Let’s say you have 10 mortgages at $1 million a piece, the sum total of those mortgages are $10 million. So, the banks took the 10 mortgages and bundled them together into a collateralized debt obligation or CDO with a face value of $10 million.
They then sold that new entity that they created to an investment group of some sort, a pension fund, hedge fund, etc. promising them a yield of let’s say 7%. The sales pitch would emphasize the fact that this CDO was backed by real collateral. In the event of loan defaults by the borrowers, the banks would tell the buyer of the CDO that the collateral behind the loan could be sold to recapture any potential losses on the part of the purchaser.
Everything seemed to work fine until the defaults began and the foreclosure process kicked into high gear. The foreclosure process has exposed fatal flaws in the system and the flaw is that the banks cannot prove clear ownership of the mortgage.
Consequently, they are then barred from foreclosing on the property.

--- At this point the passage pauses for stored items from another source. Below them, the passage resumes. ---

Simulation summary

Hg5S3Se2 in C2; HSE06 (remark: doubtful: the run may have ended in a false, metastable or unconverged electronic or spin state); calculated widest gap near the Fermi level: 0.214 eV; calculated gap between filled and empty levels: 0.214 eV
UO2F2 (uranyl difluoride), H atom occupying a F lattice site in a sheet, 1 in every 14 substituted; HISS; calculated widest gap near the Fermi level: 5.606 eV; calculated gap between filled and empty levels: 5.606 eV
CoPSe (cobalt phosphoselenide) in P2_13; DD-r²SCANH; calculated widest gap near the Fermi level: 1.389 eV; calculated gap between filled and empty levels: 1.389 eV
gamma-indium monoselenide in R3m, Pt atom occupying an In lattice site (site 2 of 2), 1 in every 14 substituted; HSE06 (remark: doubtful); calculated widest gap near the Fermi level: 0.647 eV [experiment: undoped InSe (rhombohedral, R3m): band gap = 1.32 eV (indirect)]
CrBa5N5 in C2/m, As atom occupying a N lattice site (site 1 of 3), 1 in every 20 substituted; r²SCAN+rVV10+SOC; calculated widest gap near the Fermi level: 0.440 eV; calculated gap between filled and empty levels: 0.187 eV
Sn3Ge5Se2Te6 in Cm, I atom occupying a Te lattice site (site 1 of 6), 1 in every 18 substituted; LDA; calculated widest gap near the Fermi level: 0.242 eV; calculated gap between filled and empty levels: 0.000 eV
spinel GeCu2O4, Mo atom occupying a Cu lattice site, 1 in every 8 substituted; HSE06 (remark: doubtful: the moment doesn't fit the electron count, so bands are partly filled on this k-mesh); calculated widest gap near the Fermi level: 0.893 eV; calculated gap between filled and empty levels: 0.000 eV; net spin moment of the cell: 2.5 μB; largest spin moment on one atom: 1.858 μB
LiBr (lithium bromide) in P4_2/mnm; PBEsol+D3(BJ); calculated widest gap near the Fermi level: 4.977 eV; calculated gap between filled and empty levels: 4.977 eV [experiment: LiBr (Fm-3m): band gap = 7.9 eV]
Al2CaTe4 in I422; DD-r²SCANH; calculated widest gap near the Fermi level: 2.402 eV; calculated gap between filled and empty levels: 2.402 eV
cubic inverse perovskite Ca3GeO, As atom occupying a Ge lattice site, 1 in every 8 substituted; HSE06; calculated widest gap near the Fermi level: 0.537 eV; calculated gap between filled and empty levels: 0.000 eV [experiment: Ca3GeO (Imma): optical gap = 0.8 eV (from a Tauc plot for a direct gap, at room temperature, by diffuse reflectance, on a pressed powder)]
WAlO4 in C2/m, Sc substituting for W, 1 in 6; HSE06 (remark: doubtful); calculated widest gap near the Fermi level: 1.574 eV
In2MgGeO6 in R3; evGW@r²SCAN; calculated widest gap near the Fermi level: 4.196 eV; calculated gap between filled and empty levels: 4.196 eV
Sn2TiS6, two-dimensional crystal; LDA; calculated widest gap near the Fermi level: 0.351 eV; calculated gap between filled and empty levels: 0.351 eV
Cd4SSe3 in P3m1, neutral S vacancy (site 1 of 2), 48-atom cell; r2SCAN; calculated widest gap near the Fermi level: 1.256 eV; calculated gap between filled and empty levels: 1.256 eV
Sr3CuPtO6 in C2/c, Cr substituting for Pt, 1 in 4; HSE06 (remark: not the ground state; doubtful); calculated widest gap near the Fermi level: 2.304 eV
Cd3Se2Te in Fdd2, neutral Te-site vacancy, calculated in a cell of 24 atoms; vdW-DF3-opt1; calculated widest gap near the Fermi level: 0.717 eV; calculated gap between filled and empty levels: 0.717 eV
Al4Ga3P6As in R3m, Pb atom occupying a Ga lattice site (next to 4 P), 1 in every 9 substituted; M11 (remark: doubtful: the result may have an error that comes from the set-up or the analysis); calculated widest gap near the Fermi level: 4.150 eV
CdCu2SiS4 in Pmn2_1, Cr atom occupying a Cd lattice site, 1 in every 4 substituted; DD-RSH-CAM; calculated widest gap near the Fermi level: 2.843 eV; calculated gap between filled and empty levels: 2.843 eV; net spin moment of the cell: 4 μB; largest spin moment on one atom: 3.610 μB [experiment: undoped CdCu2SiS4 (orthorhombic, Pmn21): band gap = 2.45 eV]
CsTiTe2 in C2/c, neutral Ti vacancy, 32-atom cell; r2SCAN; calculated widest gap near the Fermi level: 0.493 eV; calculated gap between filled and empty levels: 0.493 eV
HP-clinoenstatite magnesium metasilicate, Pb atom occupying a Si lattice site, x_Pb = 12.5%; HSE06; calculated widest gap near the Fermi level: 4.225 eV; calculated gap between filled and empty levels: 4.225 eV [experiment: undoped MgSiO3 (enstatite, Pbca): band gap = 8.8 eV (300 K, normal-incidence specular reflectance)]
chalcopyrite zinc tin antimonide, vanadium atom occupying a Sn lattice site, 1 in every 8 substituted; HISS; calculated widest gap near the Fermi level: 0.758 eV; net spin moment of the cell: 3 μB; largest spin moment on one atom: 2.460 μB [experiment: undoped ZnSnSb2 (chalcopyrite, I-42d): band gap = 0.4 eV]
AgScCs2F6 in Fm-3m, neutral interstitial Ag, calculated in a cell of 40 atoms; HSE06; calculated widest gap near the Fermi level: 3.947 eV; calculated gap between filled and empty levels: 0.751 eV; net spin moment of the cell: 1 μB; largest spin moment on one atom: 0.115 μB
ZnCs4As2 in R-3m, neutral Zn-site vacancy, calculated in a cell of 28 atoms; r2SCAN; calculated widest gap near the Fermi level: 0.661 eV; calculated gap between filled and empty levels: 0.400 eV
KAuH3 in I4/mmm, Rb substituting for K, 1 in 8; r2SCAN; calculated widest gap near the Fermi level: 2.017 eV; calculated gap between filled and empty levels: 2.017 eV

Because they can no longer foreclose on the properties, the CDO is now effectively worthless.
The hedge funds and the pension funds cannot now sell these CDO’s on the open market, so how are they going to recover their original investment? Perhaps you may say that won’t be a problem because these instruments were insured. The problem is now the credit default swap or the insurance policy that was purchased to protect against default assumes that the insurer has the financial wherewithal or resources to make good on the claim.
If there were only a small number of these problem CDO’s this would not be an issue. But as the number of the foreclosures continue to skyrocket, and more and more banks are prohibited from seizing the collateral behind the property, the sheer magnitude of the number of claims presented to the insurer will overwhelm their balance sheet.
In effect what you have is an insurance company which doesn’t have enough money to pay off the claims. Compounding the problem is the fact that the CDO’s and credit default swaps related to these claims form a mass network of interdependence. This then ripples through the entire system and creates a domino effect which can cause the failure of entities creating the next financial crisis.
Ultimately the Federal Reserve will be asked to step in and buy up the now worthless CDO’s and put those on its balance sheet. In order to do this the Federal Reserve will have to engage in massive quantitative easing, taking onto its balance sheet the worthless CDO’s in exchange for newly issued treasuries.This of course will have a horrific effect on the US Dollar which is why gold and silver are heading much higher.
But keep in mind, this is just one threat of many the current financial system faces. We have an ongoing currency war, Pension Fund shortfalls, sovereign and local government insolvencies, and high levels of unemployment that depress aggregate demand, but for government deficit spending. It's extremely complicated and no one knows how all of these factors play against each other, and which will be the tipping point. Or it could also drag out for years, with increasing "bandages" of debt monetization being "applied" by the Central Banks of the world. So we have two issues here - weak economies, and weak currencies. Keynesianism and Monetarism being applied to the extreme to ward off collapse, and in the end it will be Austrianism that will prevail, not because governments like gold, they HATE gold. But because no government will trust another with anything else but the REAL thing after the system falls apart. That's why Central Banks keep gold.
Unless of course, there is a global coordinated effort by the world powers to bring into the system the SDR and create through the IMF a global "bad bank" so to speak to sop up all the excess garbage in the system. And even that seems like a stretch. What surplus nation will go with a plan that gives the free rider deficit nations a way out? And in a world of scarce resources no less? And can all nations agree on the composition of a new currency - when they can't even agree to stop an existing currency war?
This blog will continue to closely follow IMF and G20 developments. Because in the end, it is through those global institutions that a new system will emerge - whether through conflict or cooperation. That is the big question. Understanding history, and watching how nations interact today will give us a clue into the future.